On Aug 30, 2:19 pm, r <rt8... at gmail.com> wrote:
> On Aug 29, 11:05 pm, Anny Mous <b1540... at tyldd.com> wrote:
> (snip)
>
> > How do we distinguish resume from résumé without accents?
>
> This is another quirk of some languages that befuddles me. What is
> with the ongoing language pronunciation tutorial some languages have
> turned into -- French is a good example (*puke*). Do you *really* need
> those squiggly lines and cues above letters so you won't forget how to
> pronounce a word. Pure ridiculousness!
>
> > Even when we succeed in banning all languages that can't be written using
> > A-Z, what do we do about the vast number of legacy documents? How do we
> > write about obsolete English letters like Ð and Þ without Unicode?
>
> Who gives a fig about obsolete languages, thank god they are dead and
> let's move on!!
>
>
>
> > > Some may say well how can we possibly force countries/people to speak/
> > > code in a uniform manner? Well that's simple, you just stop supporting
> > > their cryptic languages by dumping Unicode and returning to the
> > > beautiful ASCII and adopting English as the universal world language.
> > > Why English? Well because it is so widely spoken.
>
> > World population: 6.7 billion
>
> > Number of native Mandarin speakers: 873 million
> > Number of native Hindi speakers: 370 million
> > Number of native Spanish speakers: 350 million
> > Number of native English speakers: 340 million
>
> > Total number of Mandarin speakers: 1051 million
> > Total number of English speakers: 510 million
>
> >http://www.vistawide.com/languages/top_30_languages.htm
>
> I was actually referring to countries where the majority of people
> *actually* know what a computer is and how to use it... If there
> culture has not caught up with western technology yet they are doomed
> to the fate of native American Indians.
>
> > Whichever way you look at it, we should all convert to Mandarin, not
> > English. Looks like we still need Unicode.
>
> see my last comment
>
> (snip entertaining assumptions)
>
> > Yes, because language differences have utterly destroyed us so many times in
> > the past!
>
> > Have you thought about the difference between China, with one culture and
> > one spoken language for thousands of years, and Europe, with dozens of
> > competing cultures, competing governments, and alternate languages for just
> > as long?
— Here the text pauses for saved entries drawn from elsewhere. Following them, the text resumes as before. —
Sc<sub>2</sub>FeCuO<sub>6</sub> [No. 38]
functional: ML-hybrid DFT (HSE06)
predicted band gap: 1.6 eV

Sc<sub>6</sub>CTe<sub>2</sub>Se<sub>3</sub> [No. 12]
functional: ML-hybrid DFT (HSE06)
predicted band gap: 0.0 eV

C$_2$Hf$_7$NiSb(210) surface (Pnma, orthorhombic)
functional: ML-r2SCAN meta-GGA
tensile surface stress averaged over directions: 1.72 N/m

# Learned estimates of DFT results for known or invented materials

amorphous B81Ni19 oxynitride with 95% N | ML-r2SCAN+rVV10 (remark: a learned potential made the glass) | E_form: -1.01 eV per atom
amorphous Mn70P19B9La2 | ML-r2SCAN (remark: a learned potential made the glass) | E_form: -0.16 eV per atom
a-Te60Ni26Fe14 | ML-r2SCAN (remark: a learned potential made the glass) | E_form: -0.02 eV per atom
a-Mg38Sb7Sn7Te48 | ML-r2SCAN+rVV10 (remark: a learned potential made the glass) | E_form: -0.63 eV per atom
Approximate values from a learned model for real and hypothetical materials (not simulated directly).

| compound | symmetry | functional | product of bulk resistivity and mean free path (ρ0λ) along the optimal axis [×10⁻¹⁶ Ω m²] |
|---|---|---|---|
| Sc2PtAs | Amm2 | ML-r²SCAN | 12.5 |
| ordered In0.375Ga0.625 | P4/mmm | ML-r²SCAN | 6.9 |
| GeAu2Co9 | R-3m | ML-r²SCAN | 9.6 |
| Ti6Sn5PdRu | P4/nmm | ML-r²SCAN | 14.1 |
Approximate values from a learned model for real and hypothetical materials

With ML-r2SCAN, we obtain for HfSi2N4(0001) in P-3m1 an ionization energy of 6.58 eV.
Calculations on a Ru dopant on a Li site (Ru_Li) in Li4GeO4 in Cmcm with ML-r2SCAN with HSE06 band edges (remark: further charges may be stable) yield a transition level above valence band (+1/0) of 4.00 eV.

If multiple languages are so harmful, why was it the British,
> > French, Japanese, Russians, Germans, Italians, Austrians, Hungarians and
> > Americans who were occupying China during the Opium Wars and the Boxer
> > Rebellion, instead of the other way around?
>
> > Strength comes from diversity, not monoculture.
>
> No strength comes from superior firepower. The Chinese culture stop
> evolving thousands of years ago. Who invented gun powder? Yes the
> Chinese and all they could do with it was create fireworks. Europeans
> took gun powered and started a revolution that changes the world
> forever -- for better and for worse, but that is how advancements
> work. It wasn't until western influence came along and finally nudged
> china into the 21st century. Europeans seek out technology and aren't
> dragged down by an antiquated culture which is good for innovation. If
> China with it's huge population thought like a European, they would
> rule the earth for 10,000 years.

Well, I am from one of the non-English speaking countries (Czech
Republic). We were always messed up with windows-1250 or iso-8859-2.
Unicode is really great thing for us and for our developers.
About the "western" technology made in China and Taiwan... do you
really think US are so modern? I can only recommend you to visit
Japan :).
I also think 26 letters are really limited and English is one of the
most limited languages ever. It has too strict syntax. Yeah, it is
easy to learn, but not so cool to hear every day.
Btw how many foreign languages do you speak?